Carroll: Boulder's Stratus Consulting and the jungle crooks

The Denver Post - Vincent Carroll 27/07/2015

If participating in an international conspiracy to defraud an oil company isn't enough to ruin your reputation, what would do it?

The question arises because work by Stratus Consulting of Boulder — exposed for shameful conduct in Ecuador — is once again at the center of a dispute over a pollution settlement, this time on the East Coast. Environmental critics of a settlement between New Jersey and Exxon-Mobil say it is too low and cite a study by Stratus nearly 10 years ago that reached a vastly higher damage estimate.

You'd think any such work would be radioactive. After all, Stratus is an outfit that figured in one of the biggest attempted shakedowns in modern history, according to an opinion last year by U.S. District Judge Lewis A. Kaplan in Manhattan.

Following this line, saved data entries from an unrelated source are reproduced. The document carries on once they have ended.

First-principles data

monoclinic Li2MnSiO4 (space group No. 7) / r2SCAN+U / average on-site force constant of Li 74 N/m / average on-site force constant of Mn 185 N/m / average on-site force constant of Si 719 N/m / average on-site force constant of O 277 N/m
K6CoSe4 (space group P63mc) / hybrid DFT (HSE06) / clamped-ion dielectric permittivity ε(∞) 3.59 / optical index n 1.89 / birefringence Δn 0.022 / below-gap reflectance 0.095 / electronic polarizability 38.2 Å³ per formula unit
orthorhombic La5Y3O12 (lanthanum yttrium oxide) (space group No. 24), absolute temperature 300 K / DFT (r2SCAN) / lattice thermal conductivity κ_L in the a direction 5.6 W/mK / b-axis lattice thermal conductivity 5.6 W/mK / lattice thermal conductivity along [001] 5.5 W/mK
orthorhombic BiSbS3 (space group No. 62) / r2SCAN + SOC (remark: The undoped crystal's own electrons and holes change the coefficient by 10 μV/K or more up to 10¹⁸ per cm³ at 900 K, and the second set's often at heavier doping and lower temperature too. Those values hang on the gap, and on giving electrons and holes the same relaxation time. r2SCAN usually makes a gap too narrow. HSE06 gives these bands a gap of 1.39 eV) / S_undoped(600 K) -515 μV K⁻¹ / S_undoped(900 K) -341 μV K⁻¹
zeta-Mn2N / DFT (r2SCAN) / average linear CTE at 100 K 6.0 ppm/K / average linear CTE at 200 K 11.1 ppm/K / average linear CTE at 300 K 13.2 ppm/K / average linear CTE at 400 K 14.2 ppm/K / average linear CTE at 500 K 14.6 ppm/K / average linear CTE at 700 K 15.0 ppm/K
orthorhombic intermetallic CaPtSn (space group No. 62) / DFT (r2SCAN) (remark: without LO-TO splitting) / maximum zone-center phonon frequency (no LO-TO splitting) 210 cm⁻¹
orthorhombic BiMg2O2(PO4) (space group No. 62) / DFT (r2SCAN) / Froehlich coupling parameter of the electron polaron 4.13 / binding energy of the electron polaron 233 meV / mean energy of the longitudinal polar phonons 53 meV
tetragonal MgCdSn2As4 (magnesium cadmium tin arsenide) (space group No. 82) / r2SCAN+rVV10 and r2SCAN / maximum e_33 over all directions 0.06 C/m² / maximum longitudinal piezoelectric strain coefficient 1.0 pC/N / max. piezo charge constant d (shear mode) 2.1 pC/N / absolute hydrostatic piezoelectric constant d_h 0.0 pC/N / longitudinal g_max 8.0 mV m/N / square of the maximum thickness-mode electromechanical coupling factor 0.0 %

Kaplan's lengthy ruling got very little attention in the Colorado news media, despite the local angle. But it deserves a second look. Not only is the case on appeal, but Stratus — which merged with Abt Associates this year — is a going concern with major contracts, and is still led by the man who was chief during the Ecuadorean escapade.

For the Boulder consultants, the story begins in 2007 when buccaneer attorney Steven Donziger arrived in town to meet with Stratus' president, Josh Lipton, and others concerning longstanding litigation on behalf of rainforest peasants. The plaintiffs had sued over oil spills that occurred in the 1970s and '80s when Texaco, which Chevron later bought, was operating there. Donziger enlisted Stratus' environmental expertise.

But Kaplan would detail a web of corruption, including bribery, involving Donziger's team, with Stratus ghostwriting a decisive report for a supposedly independent expert — Richard Cabrera — that was supplied to the court.

In other words, Cabrera was a puppet of the plaintiffs' team. As Kaplan explained, "Donziger and Stratus personnel exchanged hundreds of e-mails regarding draft outlines of the Cabrera Report ... it is clear that Donziger had the final word on every annex and every piece of the report — even at arriving at the actual damages figures."